The report, which features research led by the Institute for Sustainable Futures at the University of Technology Sydney, comes amid building scepticism of economic strategies that are anchored in growing GDP at all costs. Plus, it sits alongside the European Commission’s plans to step up efforts to regulate the textile sector through a new sustainability strategy, explains the European Environmental Bureau.

“Fashion’s adherence to growth has contributed to it being one of the world’s most polluting, wasteful and exploitative industries, yet existing strategies to tackle fashion’s unsustainability – such as using more recycled materials in fast fashion or labelling schemes – stop short of questioning the industry’s problematic dominant economic model,” it notes.

Using the concept of the ‘wellbeing economy’ – an umbrella term to describe growth-alternative economic concepts – the research identified four guiding principles for building a post-growth direction for the fashion sector so that it works in the interest of the common good:

1. Establishing limits to reduce how much is produced and consumed in line with planetary boundaries
2. Promoting fairness to ensure social justice globally
3. Creating healthy and just governance to make sure the transition is inclusive and participatory
4. Embracing new exchange systems where clothing and textiles are provided in ways that do not depend on overproduction and overconsumption.

We are all aware of the environmental impacts of the sector – carbon emissions, water pollution and the growing problem of textile and clothing waste – and we are also all too familiar with poor social sustainability standards across the supply chain. This is after years, decades in some cases, of trying to address these issues. We need to urgently look at the sector in a new way,” says Dr Samantha Sharpe, research director from the Institute for Sustainable Futures at the University of Technology Sydney.

# # # # #

■ Assignment
According to the text on fashion and post-growth, which institute led the research featured in the report?

■ Source data
# # # # #

0.7631], ["B", 0.0398, 0.6507, 0.8175], ["O", 0.4123, 0.0054, 0.4125], ["O", 0.5438, 0.2517, 0.1935], ["O", 0.9951, 0.1477, 0.3674], ["O", 0.9191, 0.123, 0.5851], ["B", 0.0457, 0.8767, 0.4552], ["O", 0.9205, 0.6249, 0.8419], ["O", 0.5184, 0.1514, 0.8563], ["O", 0.6028, 0.231, 0.5909], ["B", 0.7666, 0.8872, 0.3111], ["O", 0.1108, 0.7701, 0.7902], ["H", 0.957, 0.3945, 0.2354], ["H", 0.6319, 0.33, 0.1832], ["H", 0.4124, 0.9102, 0.263], ["H", 0.1078, 0.4896, 0.252], ["H", 0.1673, 0.0972, 0.8302], ["H", 0.9057, 0.9883, 0.8032], ["H", 0.7591, 0.2505, 0.8828], ["H", 0.4181, 0.0964, 0.8509]]}, "definitions": "The barrier for holes is the channel's valence edge less the insulator's, and that for electrons is the insulator's conduction edge less the channel's. By our own rule, the glass's valence edge passes over one filled level for every 20 anions, which in oxides usually puts it 0.2 to 0.7 eV under the highest, and with nitrogen can put it further. Its conduction edge passes over up to as many empty levels that are spread over fewer than ten atoms.", "run_times": ["r²SCAN and HSE06 on the channel in our DFT code, 2 runs (3 to 12 atoms): 22 to 28 s each on 16 vCPUs (AMD EPYC, Intel Xeon).", "melt, quench and vibrations of the glass with PET-MAD, 6 runs (125 atoms): 2,141 to 2,921 s each on 4 vCPUs (AMD EPYC).", "r²SCAN relaxation of the glass in our DFT code, 6 runs (125 atoms): 354 to 1,582 s each on 16 vCPUs (AMD EPYC, Intel Xeon).", "levels of the glass in our DFT code, once with HSE06 and twice with dielectric-dependent PBE0, 6 runs (125 atoms): 179 to 398 s each on 16 vCPUs (AMD EPYC, Intel Xeon).", "melt and quench of the film with PET-MAD, 16 runs (152 atoms): 2,791 to 3,656 s each on 4 vCPUs (AMD EPYC).", "relaxation of the sheet on the film with PET-MAD and D3, 16 runs (188 atoms): 478 to 703 s each on 4 vCPUs (AMD EPYC).", "r²SCAN+rVV10 relaxation of the stack in our DFT code, 16 runs (188 atoms): 52 to 246 s each on 16 vCPUs (AMD EPYC, Intel Xeon)."]}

# # # # #

■ Written solution
The Institute for Sustainable Futures at the University of Technology Sydney.